I just read this in the Wall Street Journal,
The Best (and Worst) Investments They Ever Made: Luminaries in Finance and Other Fields Reveal Their Greatest Hits—and Biggest Misses .
It was written about a month ago.
They ask many famous investors and others what their best and worst investment ever were. The common theme that runs through answers is that most bad investments were the result of over confidence in what may happen next. The best investments tend to involve patience, prudence, and humility, you know, the boring stuff.
Here are two of my favorite sets of answers from the article, mostly because they are short and to the point:
William Bernstein, neurologist and investment manager at money-management firm Efficient Frontier Advisors:
The worst investment I ever made was about 30 years ago when I learned the hard way—by trading platinum—why individual investors shouldn’t dabble in commodity futures. The price collapsed and I lost something in the low five figures.
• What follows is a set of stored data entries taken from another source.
Computed values

Compound	Symmetry	System	experimental value	Functional	Remark	IP [eV]
boron monophosphide (BP)	-	2D form	-	PBEsol+D3(BJ)	-	5.16
CdZn2S3	I-4m2	(100) surface, 3.9 Å film	-	LDA	-	5.96
SiSn	Imm2	(100) surface, 4.2 Å film, hydrogen-capped	-	GGA-PBEsol	-	4.92
yttrium orthoniobate (YNbO₄)	P2/c, no. 13	(0 0 1) slab, 7.9 Å thick film	-	GGA-PBEsol	-	7.22
MgO₂Pb	P4mm, no. 99	2D form, 1 layer thick	-	PBE+D3(BJ)	doubtful	4.31
ordered Mg₀.₂₅Cd₀.₂₅Zn₀.₅S	Cm, no. 8	(0 1 0) slab, 5.9 Å thick film	-	r²SCAN	-	6.38
GaSb	-	(11-20) film, about 8 Å thick, with P for the outermost Sb	-	PBE+D4	-	5.23
ordered Mg₀.₅Zn₀.₅O	R-3m, no. 166	(10-10) slab, 3.5 Å thick film	-	LDA	-	5.97
sinoite (disilicon dinitride oxide)	-	(1 1 0) slab, 9.4 Å thick film	-	PBE+D3	-	6.68
BiI₂LaO₂	P4mm, no. 99	2D form, 1 layer thick	-	HSE06@PBE	doubtful	6.96
α-cristobalite-like carbon dioxide	P4₁2₁2, no. 92	(1 0 0) slab, 4.0 Å thick film	-	r²SCAN	-	8.39
ordered Hf₀.₅Zr₀.₅O₂	I4₁/a, no. 88	(1 1 0) slab, 7.1 Å thick film	-	HSE06@PBE	-	6.88
AlIn₂PSb₂	Cm, no. 8	(0 1 0) slab, 6.6 Å thick film	-	LDA	-	5.15
GaAl2P3	P3m1	(11-20) surface, 9.7 Å film	-	HSE06@PBE	-	6.07
ordered Ga₀.₂Al₀.₈As	I-4, no. 82	(1 0 0) slab, 9.0 Å thick film	-	GGA-PBEsol	-	4.93
antifluorite dipotassium monosulfide	-	(1 1 1) slab, 16.6 Å thick film	-	HSE06@PBE	-	3.99
ordered CdS₀.₅Se₀.₅	Pmn2₁, no. 31	(1 0 0) slab, 6.3 Å thick film	-	HSE06@PBE	-	6.50
monoclinic zirconium(IV) oxide	-	(0 1 0) slab, 10.5 Å thick film	-	HSE06@PBE	-	4.85
KF	Fm-3m	(110) surface, 20.6 Å film	KF (Fm-3m): ionisation energy = 10.44 eV (photoelectric threshold)	PBE+D3(BJ)	-	5.61
theta-Al2O3	C2/m	(001) surface, 21.9 Å film	-	LDA	-	6.97
As2Se3	-	sheet	-	GGA-PBE	-	5.09
Cd5S3Se2	R3m	(11-20) surface, 6.3 Å film	-	GGA-PBE	-	5.77
ordered PbSe₀.₈Te₀.₂	R-3m, no. 166	(11-20) slab, 8.7 Å thick film	-	GGA-PBEsol	-	4.76
ordered GaP₀.₅As₀.₅	Pmn2₁, no. 31	(1 0 0) slab, 3.9 Å thick film	-	HSE06@PBE	-	5.81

I applied the lesson to speculation in general, and it’s been paying dividends ever since.
The best, back around 1994, was shares in [Mexican telecommunications giant] Telmex, a combination of astuteness and dumb luck. It was dirt-cheap, around five times earnings, and I made something like 20 times my money on the stock and its spinoffs. I later realized that a much safer and smarter move would have been to buy an emerging-markets index fund. Telmex could easily have gone bankrupt, but not a dozen or two whole markets.
Eugene Fama, Nobel laureate in economics (2013) and finance professor at the University of Chicago:
Best: a 50-year policy of never investing with active managers.
Worst: $15,000 lost in a 1960s investment in a private oil-exploration company.
The shale revolution might have saved them, but they were gone by then.